◆ The problem
Extract the first line through the line containing "orthorhombic platinum digermanide" from the listing below, exactly as written.

◆ Record set

DFT results

tetragonal SnCuO2 [P4mm], two-dimensional crystal, 2-layer stack by PBE+D3(BJ) => work function Φ 5.09 eV
(0 0 1) orthorhombic NbTa2C3 surface [Immm], thickness t = 18.9 Å by PBE => work function Φ 4.23 eV
(0 0 1) marcasite iron ditelluride surface [Pnnm], thickness t = 9.7 Å by PBE (remark: doubtful) => work function Φ 4.78 eV
orthorhombic platinum digermanide (PtGe2) [Pnnm], (0 1 0) slab, thickness t = 9.3 Å by PBE => work function Φ 4.68 eV
(11-20) trigonal AlNbHfC surface [P-3m1], thickness t = 8.0 Å by PBE => work function Φ 3.35 eV
(1 1 0) B2 FeAl surface, thickness t = 4.0 Å by PBE => work function Φ 4.39 eV
B2 PdAl [Pm-3m], (110) surface, 6.5 Å film by RPBE => work function Φ 4.59 eV
(0 0 1) monoclinic TiGeSi surface [C2/c], thickness t = 6.5 Å by WC => work function Φ 4.02 eV
CoFe [P2/c], (001) surface, 8.0 Å film by r2SCAN => work function Φ 4.35 eV
HfZrTiN3 [Imm2], (010) surface, 6.7 Å film by revPBE => work function Φ 2.05 eV
Fe2CoPd [P4/mmm], (110) surface, 3.8 Å film by PBEsol => work function Φ 4.74 eV
(1 0 1) tetragonal diiron boride surface [I4/mcm], thickness t = 4.8 Å by LDA => work function Φ 4.32 eV [expt.: Fe2B (I4/mcm): work function 3.3 eV]
(1 1 1) CaF2-type cobalt disilicide surface, thickness t = 12.3 Å by revPBE => work function Φ 4.86 eV [expt.: CoSi2 (Fm-3m): work function 4.4 eV (approximate mid-value of reported values)]
rhombohedral carbon (C) [R-3m], two-dimensional crystal, 1-layer by LDA => work function Φ 4.49 eV [expt.: C (graphene monolayer, P63/mmc): work function 4.47 eV (monolayer, UPS)]
(0001) rhombohedral Mo3W surface [R-3m], thickness t = 4.6 Å by PBE => work function Φ 3.90 eV
(0 1 0) orthorhombic GeSi4C surface [Imm2], thickness t = 7.3 Å by MS2 => work function Φ 4.81 eV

Calculated properties

When rhombohedral SrGa2O3S (#148) is calculated with r2SCANh, the net moment is 0.00 μB/atom. We ran derived from diffusion Monte Carlo on cohesion (with LDA's fixed nodes) and from the RPA on formation and cohesion (on r2SCAN's orbitals) on chalcopyrite BeSiAs2 and found that its shortfall of the RPA's cohesive energy is 0.12 eV per atom.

formula & space group & case & theory & result \\
\hline
Ac1 Na1 Po2 & R-3m & - & HSE & cell length a 4.850 Å; c 23.13 Å; calculated density 7.063 g/cm³; average nearest-neighbor distance 3.395 Å; shortest nearest-neighbor distance 3.390 Å \\
In1 O6 Y3 & R-3 & zinc incorporated on the indium sublattice (Zn_In) (site 2 of 2), 1 in 4 & r²SCAN & cell length a 9.471 Å; c 11.07 Å; mean dopant-site bond length (CN = 6) 2.140 Å; atomic volume change ΔΩ/Ω0 -0.960 % \\
Al1 Cu1 Sc2 & P4/mmm & zirconium incorporated on the scandium sublattice (Zr_Sc), 12.5% Zr & r²SCAN & cell length a 3.228 Å; c 6.979 Å; mean dopant-site bond length (CN = 13) 3.031 Å; atomic volume change ΔΩ/Ω0 -0.335 % \\
Ag6 Sn2 Zn1 & Immm & - & r²SCAN & cell length a 3.088 Å; length of lattice vector b 8.033 Å; c 14.05 Å \\
tetragonal KNbO3 & - & nickel incorporated on the niobium sublattice (Ni_Nb), 16.7% Ni & r²SCAN & cell length a 3.961 Å; c 3.951 Å; mean dopant-site bond length (CN = 6) 1.932 Å; atomic volume change ΔΩ/Ω0 -4.477 % \\
Cu4 Mg1 Y1 & F-43m & - & r²SCAN & cell length a 7.169 Å \\
B5 Ga2 N6 P1 & R3m & - & r²SCAN & cell length a 2.848 Å; c 49.33 Å \\
Ga1 Rh3 Sc2 & P-3m1 & - & r²SCAN & cell length a 4.430 Å; c 10.85 Å; calculated density 8.435 g/cm³; average nearest-neighbor distance 2.661 Å; shortest nearest-neighbor distance 2.628 Å \\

◆ Result for this task
DFT results

tetragonal SnCuO2 [P4mm], two-dimensional crystal, 2-layer stack by PBE+D3(BJ) => work function Φ 5.09 eV
(0 0 1) orthorhombic NbTa2C3 surface [Immm], thickness t = 18.9 Å by PBE => work function Φ 4.23 eV
(0 0 1) marcasite iron ditelluride surface [Pnnm], thickness t = 9.7 Å by PBE (remark: doubtful) => work function Φ 4.78 eV
orthorhombic platinum digermanide (PtGe2) [Pnnm], (0 1 0) slab, thickness t = 9.3 Å by PBE => work function Φ 4.68 eV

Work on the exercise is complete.